Traders work on the floor at the New York Stock Exchange (NYSE) in New York on June 3, 2019.
Brendan McDermid—Reuters
By Ryan Derousseau
June 11, 2019

The stocks of strong corporate citizens generally outperform their rivals over the long term. For socially conscious investors, that raises a chicken-and-egg question: Do companies that perform well by ESG measures (or the practice of evaluating and screening companies based on their environmental, social or governance efforts) beat the market because they’re already well-run? Or do otherwise ordinary companies become more attractive to investors by pumping up their ESG scores?

JUST Capital, a non-profit that evaluates which organizations operate in the public’s best interest, has provided some clarity to this riddle in a new report released today exclusively to Fortune.

JUST, which was founded in 2013 by a group of investors that includes billionaire Paul Tudor Jones, analyzed the Russell 1000, measuring share performance along with a number of other metrics. These metrics, which include measures of worker pay and privacy policies as well as traditional ESG measures, are in turn based on a JUST annual public survey that determines what issues matter to Americans when analyzing corporate behavior.

One reason that strong corporate citizens tend to outperform, based on numerous studies in the ESG space, is that they post higher profits and better margins in the short run, allowing them to continue a virtuous cycle over the long term. JUST’s new survey reinforces those findings: For example, companies in the top quintile of JUST scores saw a return on equity 6.4 percentage points higher than companies in the bottom quintile. “Corporate leaders increasingly understand that attending to the needs of all stakeholders—not only their shareholders—is good for the bottom line,” says JUST CEO Martin Whittaker.

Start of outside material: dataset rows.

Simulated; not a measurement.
{"formula": "FePd6Sb", "space_group": "P4/mmm", "property": "Mössbauer parameters", "of": {"nucleus": "121Sb"}, "method": {"name": "r²SCAN", "program": "dft", "known_error": "In our tests its isomer shifts missed 16 measured ones by 0.5 mm/s on average, and its quadrupole couplings missed 83 measured ones of various elements, three of them Sb's, by 10% in the median."}, "notes": ["The parameters are for atoms at rest. Velocities are for the γ ray of 37.13 keV. The coupling is eQVzz, for the ground level's tabulated quadrupole moment Q of −543 mb (Stone, IAEA, INDC(NDS)-0833, 2021).", "The hyperfine field rests on the calculated magnetic order, leaves out its orbital and dipolar parts, and isn't given as a value. At Sb in Pd₂MnSb it was 15% too large (Phys. Rev. C 13, OSTI 7362589).", "The isomer shift is against InSb, from the density at the nucleus by a straight line that is fitted to the measured shifts of 16 sites. In our tests that line put InSb itself at +0.47 mm/s, and not at zero. How well it ranks similar crystals hasn't been tested.", "Spin–orbit coupling is left out, which can move the gradients at and beside Sb. In our tests it moved some heavy elements' by next to nothing, and Bi's in Bi₂Se₃ by over half.", "The gradients are those of the magnetic state, whose order, uneven filling of the orbitals or slight distortion can give a site a gradient or an asymmetry that the structure's symmetry forbids.", "The remaining notes are on the crystal's structure and ground state.", "r²SCAN puts the magnetic metals Cr, Fe and Co too low in energy beside many of their compounds, so one that has been made can seem unstable, most of all where that element is among its competing phases.", "r²SCAN can give a metal moments that are too large, or that the real one lacks, and can choose the wrong order."], "structure": {"cell": {"a": 3.955, "c": 7.827}, "sites": [["Fe", "1a", 0, 0, 0], ["Pd", "1c", 0.5, 0.5, 0], ["Pd", "1d", 0.5, 0.5, 0.5], ["Pd", "4i", 0, 0.5, 0.2392], ["Sb", "1b", 0, 0, 0.5]], "relaxed_in": "r²SCAN", "starting_structure": "a calculated one from the Alexandria database"}, "values": {"sites": {"Sb": {"isomer_shift_mm_per_s": 0.63, "quadrupole_coupling_mm_per_s": -0.65, "Vzz_1e21_V_per_m2": 1.48, "asymmetry": 0, "Vzz_axis": "along c", "contact_hyperfine_field_T": null}}}, "ground_state": {"method": "r²SCAN", "program": "dft", "energy_above_hull_meV_per_atom": 29, "magnetic_order": "antiferromagnetic"}, "notes_on_the_results": {"notes": ["At Sb the calculation gives a contact hyperfine field of zero.", "By Löwdin's projections, Sb's valence shell holds 1.62 s and 3.16 p electrons, of which the p orbital along the axis of Vzz holds 1.06 electrons, and the two across it 1.05 each on average. These counts move charge from anions to cations, so they compare only between sites with like neighbours, and to about 0.03 electron. In our tests an imbalance of under 0.2 electron followed the gradient poorly. In a few test crystals an s electron was worth about −19 mm/s of shift, and a p electron +1."]}, "run_times": {"this_property": ["r²SCAN single point with electric field gradients, 2 runs (16 atoms, spin-polarised): 50 s (392 k-points) and 73 s (768 k-points) on 16 vCPUs (AMD EPYC).", "r²SCAN single point (16 atoms, 392 k-points, spin-polarised): 62 s on 16 vCPUs (AMD EPYC).", "Together these used 49 vCPU-minutes."]}}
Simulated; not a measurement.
{"formula": "Hf2CoRhSb2", "space_group": "Pm", "property": "Bader charges", "method": {"name": "r²SCAN, with Bader's analysis of the density", "program": "our DFT code", "known_error": "In our tests on over 100 crystals, our DFT code's and VASP's mean charges of an element differed by 0.01 e in the median, and by about 0.3 e at most, in perchlorates, where our DFT code's match a calculation with all the electrons."}, "notes": ["Sites are numbered by element in the order of the structure's list, and are given only where an element's atoms differ by 0.05 e or more.", "A Bader charge is not an oxidation state: in a salt it's usually smaller, and in an alloy it also counts how the atoms share the space.", "Our own script averages the atoms' charges, and gives any maximum of the density on a bond between two like atoms of a non-metal or metalloid to those atoms.", "The values leave out spin–orbit coupling.", "The remaining notes are on the crystal's structure and ground state.", "r²SCAN puts the magnetic metals Cr, Fe and Co too low in energy beside many of their compounds, so one that has been made can seem unstable, most of all where that element is among its competing phases."], "caution": "The crystal's structure or ground state is in some doubt; see the notes after the results.", "values": {"mean_charges_e": {"Hf": 1.63, "Co": -0.97, "Rh": -1.4, "Sb": -0.45}, "charges_of_unlike_sites_e": {"Hf1": 1.57, "Hf2": 1.63, "Hf3": 1.67, "Hf4": 1.67, "Hf5": 1.63, "Hf6": 1.67, "Hf7": 1.6, "Hf8": 1.63, "Sb1": -0.38, "Sb2": -0.54, "Sb3": -0.44, "Sb4": -0.45, "Sb5": -0.52, "Sb6": -0.45, "Sb7": -0.29, "Sb8": -0.54}, "mean_basin_volumes_Å3": {"Hf": 14.6, "Co": 16.0, "Rh": 21.2, "Sb": 25.0}}, "structure": {"cell": {"a": 7.542, "b": 4.346, "c": 14.427, "beta": 99.87}, "sites": [["Hf", "1a", 0, 0, 0], ["Hf", "1a", 0.2437, 0, 0.7507], ["Hf", "1a", 0.4927, 0, 0.5021], ["Hf", "1a", 0.7469, 0, 0.2442], ["Hf", "1b", 0.0043, 0.5, 0.5034], ["Hf", "1b", 0.2463, 0.5, 0.2444], ["Hf", "1b", 0.5009, 0.5, 0.0029], ["Hf", "1b", 0.7574, 0.5, 0.7548], ["Co", "1a", 0.186, 0, 0.565], ["Co", "1a", 0.6872, 0, 0.062], ["Co", "1a", 0.9397, 0, 0.8154], ["Co", "1b", 0.1864, 0.5, 0.0612], ["Rh", "1a", 0.4334, 0, 0.3096], ["Rh", "1b", 0.4369, 0.5, 0.8145], ["Rh", "1b", 0.6868, 0.5, 0.5657], ["Rh", "1b", 0.9363, 0.5, 0.3101], ["Sb", "1a", 0.1237, 0, 0.3797], ["Sb", "1a", 0.3715, 0, 0.1191], ["Sb", "1a", 0.633, 0, 0.8787], ["Sb", "1a", 0.8815, 0, 0.6297], ["Sb", "1b", 0.1202, 0.5, 0.8782], ["Sb", "1b", 0.3669, 0.5, 0.6253], ["Sb", "1b", 0.6241, 0.5, 0.3756], ["Sb", "1b", 0.8733, 0.5, 0.1193]], "relaxed_in": "r²SCAN", "starting_structure": "a calculated one from the Open Quantum Materials Database"}, "ground_state": {"method": "r²SCAN", "program": "our DFT code", "energy_above_hull_meV_per_atom": 13, "magnetic_order": "none"}, "notes_on_the_results": {"notes": ["The remaining notes are on the crystal's structure and ground state.", "Without spin–orbit coupling, a narrow gap in r²SCAN of a compound of Sb, Te, Hg or Tl can be too wide as well as too narrow."]}, "run_times": {"this_property": ["Our DFT code, r²SCAN single point with Bader charges (24 atoms, 80 k-points): 78 s on 16 vCPUs (AMD EPYC)."]}}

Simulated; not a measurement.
{"formula": "CoAl12", "space_group": "Im-3", "property": "plasma frequency and Fermi velocity", "method": {"name": "r²SCAN", "program": "The DFT code and BoltzTraP2 26.3.1", "known_error": "In our tests on 28 metals, its plasma frequencies missed the measured ones by 13% in the median and were mostly too high, most of all in the magnets Fe and FeSn, at 1.7 and 2.6 times the measured."}, "notes": ["BoltzTraP2 interpolated the bands from 396 irreducible k-points. The sums over the Fermi surface are at 300 K, without spin–orbit coupling. The plasma frequency is Drude's, unscreened. All electrons are taken to have one mean free path λ, which isn't calculated. Correlations that make electrons heavier are left out.", "The remaining notes are on the crystal's structure and ground state.", "r²SCAN puts the magnetic metals Cr, Fe and Co too low in energy beside many of their compounds, so one that has been made can seem unstable, most of all where that element is among its competing phases."], "structure": {"cell": {"a": 7.417}, "sites": [["Co", "2a", 0, 0, 0], ["Al", "24g", 0, 0.1873, 0.3053]], "relaxed_in": "r²SCAN", "starting_structure": "a guess, made by putting other elements into another crystal's structure, and relaxing or resizing it with learned potentials"}, "values": {"plasma_frequency_eV": 6.08, "rms_fermi_velocity_1e5_m_per_s": 7.63, "resistivity_times_mean_free_path_1e-16_ohm_m2": 11.2}, "ground_state": {"method": "r²SCAN", "program": "dft", "energy_above_hull_meV_per_atom": 67, "magnetic_order": "none"}, "notes_on_the_results": {"notes": ["On their own k-mesh, these sums have 0.38 states per eV and atom at the Fermi level."]}, "run_times": {"this_property": ["r²SCAN single point with band energies, 2 runs (13 atoms, 6×6×6 k-mesh): 8 s (bands at 35 k-points) and 21 s (bands at 61 k-points) on 4 vCPUs.", "r²SCAN single point with band energies, 5 runs (13 atoms, 6×6×6 k-mesh): from 8 s (bands at 159 k-points) to 12 s (bands at 396 k-points) on 16 vCPUs (AMD EPYC), summing to 53 s.", "BoltzTraP2, band interpolation and Boltzmann transport, 4 runs (13 atoms, 6 bands): from 12 s (35 irreducible k-points) to 17 s (396 irreducible k-points) on 4 vCPUs (AMD EPYC), summing to 56 s.", "Together these used 20 vCPU-minutes."]}}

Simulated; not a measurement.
{"formula": "NaLaOsH6", "space_group": "F-43m", "property": "band gap", "method": {"name": "HSE06, without phonons or spin–orbit coupling, but for the values that name the coupling", "program": "dft", "known_error": "In our tests on 13 compounds of Ru, Rh or Os without moments, to which it gave under 2.3 eV, HSE06's gap was always wider than the measured one, by 0.35 eV on average."}, "notes": ["If this gap lies between the filled and the empty d levels of Os, excitations within that shell can absorb light far below it.", "The change that spin–orbit coupling makes to the gap is from HSE06 made self-consistent with it."], "values": {"band_gap_eV": 3.73, "gap_type": "indirect", "valence_top_at": "Γ", "conduction_bottom_at": "X", "least_direct_gap_eV": 3.94, "least_direct_gap_at": "X", "band_gap_with_spin_orbit_eV": 3.46, "least_direct_gap_with_spin_orbit_eV": 3.72}, "structure": {"cell": {"a": 7.326}, "sites": [["Na", "4a", 0, 0, 0], ["La", "4b", 0.5, 0.5, 0.5], ["Os", "4c", 0.25, 0.25, 0.25], ["H", "24g", 0.0159, 0.25, 0.25]], "relaxed_in": "r²SCAN", "starting_structure": "a calculated one, made by putting other elements into a structure from the Materials Project or the Crystallography Open Database and relaxing it with the learned potential PET-OMat"}, "ground_state": {"method": "r²SCAN", "program": "dft", "energy_above_hull_meV_per_atom": 0, "band_gap_eV": 2.86, "band_gap_with_spin_orbit_eV": 2.63, "magnetic_order": "none"}, "run_times": {"this_property": ["HSE06 single point with band energies (9 atoms, 5×5×5 k-mesh, bands at 3 k-points): 16 s on 16 vCPUs (Intel Xeon).", "HSE06 single point with band energies (9 atoms, 4×4×4 k-mesh, bands at 1 k-point): 4 s on 16 vCPUs (AMD EPYC).", "HSE06+SOC single point with band energies (9 atoms, 4×4×4 k-mesh, bands at 1 k-point): 14 s on 16 vCPUs (AMD EPYC).", "Together these used 9.1 vCPU-minutes."]}}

But some strong corporate practices pay off more dramatically than others. JUST’s Russell 1000 analysis finds that companies focused on pollution management showed the largest positive improvements in net margins. At companies that improved their ability to control for greenhouse gas emissions or chemical water discharges, among other factors, net margins were about two percentage points higher.

Similar results were seen among companies that offered stronger retirement packages. In that category, JUST considered whether companies offered a 401(k) match and the number of participants in the retirement plan, among other factors. Having a robust “international conflict management strategy” came in third; that category measures a company’s commitment to cross-border business concerns, such as human rights issues within the supply chain or utilizing conflict-free materials.

One of the largest impacts on margins – even more than pollution management – was the number of jobs that a company offered. But JUST found that adding jobs could bring diminishing returns after a company reached a certain size.

Clarity for investors

Company management and investors alike “should pay attention to these things” if they want to make the most of their socially conscious strategies, says Hernando Cortina, director of indexes and analytics at JUST Capital.

This data adds some clarity to the analysis around profitability performance under ESG. Since investment firms, from portfolio managers to hedge funds to index funds, have embraced ESG analysis, it’s becoming more than a niche geared to bleeding hearts. Financial consultant Opimus estimates that the responsible investment market reached $30 trillion in assets in 2018, and expects that to grow to $35 trillion by 2020. Of that capital pool, 45% came from those specifically screening companies based on their ESG scores.

While 78% of the S&P 500 now provide sustainability reports, and just over two-thirds set environmental goals, only 40% of companies set social goals, according to the Sustainable Investment Institute.

Whatever their motivations, doing good seems to be a smart strategy for ensuring your bottom line does well.